This chapter analyzes films that share a narrative concern with Nazi art theft and an aesthetic approach defined by deliberate archaism – the practice of visually replicating past media forms. Specifically, I examine how Woman in Gold (2015), The Monuments Men (2014), and Francofonia (2015) appeal to heavily mediated visual palettes to contextualize canonical artworks embroiled in “real” historical situations. With reference to Alison Landsberg's concept of “affective historiography,” I analyze the limitations and critical potential of this approach to engage broader questions about history and representation. In doing so, this paper accounts for some of the general tendencies that characterize the representation of art in historical film during the twenty-first century.

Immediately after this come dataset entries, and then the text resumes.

* fresnoite (Ba₂TiSi₂O₈): r2SCAN hydrostatic piezoelectric strain constant 5.6 pC/N, minimum principal strain per unit electric field along the polar axis -1.0 pC/N, maximum shear piezoelectric coefficient 44.0 pC/N, k²_max (thickness-shear mode) 25.5 %
* K2GeF6 (P63mc): r2SCAN hydrostatic piezoelectric strain constant 4.1 pC/N, minimum principal strain per unit electric field along the polar axis 1.2 pC/N, maximum shear piezoelectric coefficient 2.4 pC/N, k²_max (thickness-shear mode) 0.2 %
* RbZn2Cl5 (P31m): r2SCAN+rVV10 hydrostatic piezoelectric strain constant 13.4 pC/N, minimum principal strain per unit electric field along the polar axis -1.9 pC/N, maximum shear piezoelectric coefficient 16.4 pC/N, k²_max (thickness-shear mode) 4.6 %
* KCaCoH₆ (#216): r2SCAN hydrostatic piezoelectric strain constant 0.0 pC/N, maximum shear piezoelectric coefficient 31.1 pC/N, k²_max (thickness-shear mode) 19.0 %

DFT results

Within LDA, Al5CuRu4 [P4/mmm, no. 123] is found to have a near-Fermi-level density of states (DOS, window half-width ≈ 0.2 eV) of 0.567 states/eV per atom. the Cu5Ag2 (11-20) surface [R-3m, no. 166] (4.0 Å thick film) was studied in HSE (remark: doubtful), where its near-Fermi-level density of states (DOS, window half-width ≈ 0.2 eV) equals 0.192 states/eV per atom. Within SG4, In2Sc6O [Fm-3m, no. 225] is found to have a near-Fermi-level density of states (DOS, window half-width ≈ 0.2 eV) of 1.080 states/eV per atom. Within GGA-PBEsol, Ta3Ni4 [I4/mmm] is found to have a near-Fermi-level density of states (DOS, window half-width ≈ 0.2 eV) of 0.514 states/eV per atom, a polycrystalline shear modulus in the Voigt-Reuss-Hill approximation of 87.76 GPa, an E_Hill of 233.9 GPa, an elastic stiffness coefficient c11 of 300.2 GPa, an elastic stiffness coefficient c12 of 215.6 GPa and an elastic stiffness coefficient c13 of 173.5 GPa. the AlMn (110) surface [Pm-3m, no. 221] (10.3 Å thick film) was studied in GGA-PBEsol, where its near-Fermi-level density of states (DOS, window half-width ≈ 0.2 eV) equals 0.936 states/eV per atom, its spin polarization near the Fermi level equals -54.63 % and its maximum local spin moment equals 2.679 μB. L12 PtFe3 [Pm-3m, no. 221] was studied in N12, where its near-Fermi-level density of states (DOS, window half-width ≈ 0.2 eV) equals 1.155 states/eV per atom, its average Fermi velocity equals 2.790 10⁵ m/s, its spin polarization near the Fermi level equals -64.72 % and its maximum local spin moment equals 2.641 μB. Experiment gives it an ordered moment of 2.7 μB (Cu3Au type, for Fe, 4.2 K, atomically ordered). A (110)-oriented film of AlNiSc2 (thickness t ≈ 9 Å) was studied in r²SCAN, where its near-Fermi-level density of states (DOS, window half-width ≈ 0.2 eV) equals 0.770 states/eV per atom. Within GGA-PBEsol, a (100)-oriented film of AlGa3Zr3 (~10 Å thick, indexed on the ordered crystal's axes) is found to have a near-Fermi-level density of states (DOS, window half-width ≈ 0.2 eV) of 0.471 states/eV per atom.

Keywords: Nazi art theft, World War II, deliberate archaism, historiography, historical representation

In Real Objects in Unreal Situations, Susan Felleman considers the material, economic, and political histories that surround art objects in fiction films. Through her examination of these contextualizing forces, she raises important questions about the relationship between the narrative world of the film and the works of art mobilized within. In doing so, she investigates how historical resonances accrue around these works and inflect the interplay of different image registers and representational forms. What I propose here is a recalibration of Felleman's focus to address real artworks in ostensibly real (historical) situations. Specifically, I analyze films that feature art in the context of historical events, both narratively and aesthetically: Woman in Gold (dir. Simon Curtis, 2015); The Monuments Men (dir. George Clooney, 2014); and Francofonia (dir. Alexander Sokurov, 2015). These films share a narrative concern with Nazi atrocities and the plight of canonical paintings and statues. They also share an aesthetic concern with generating a visual palette that draws heavily on the dominant production design schemes of films set in World Ware II, the restaging and colorization practices of archival footage, photography, and the paintings in (narrative) question. Some also adhere to the visual tropes of the multiple genres they cite: war films and heist movies, for example. As such, they abide by the logic of Marc LeSueur's “deliberate archaism” – the practice of visually replicating the look of past media, one typically aligned with a postmodern sensibility that, at best, challenges our capacity to access history except through its textualized remains as Linda Hutcheon argues and, at worst, evacuates “real” history in favor of depthless pastiche as Fredric Jameson contends.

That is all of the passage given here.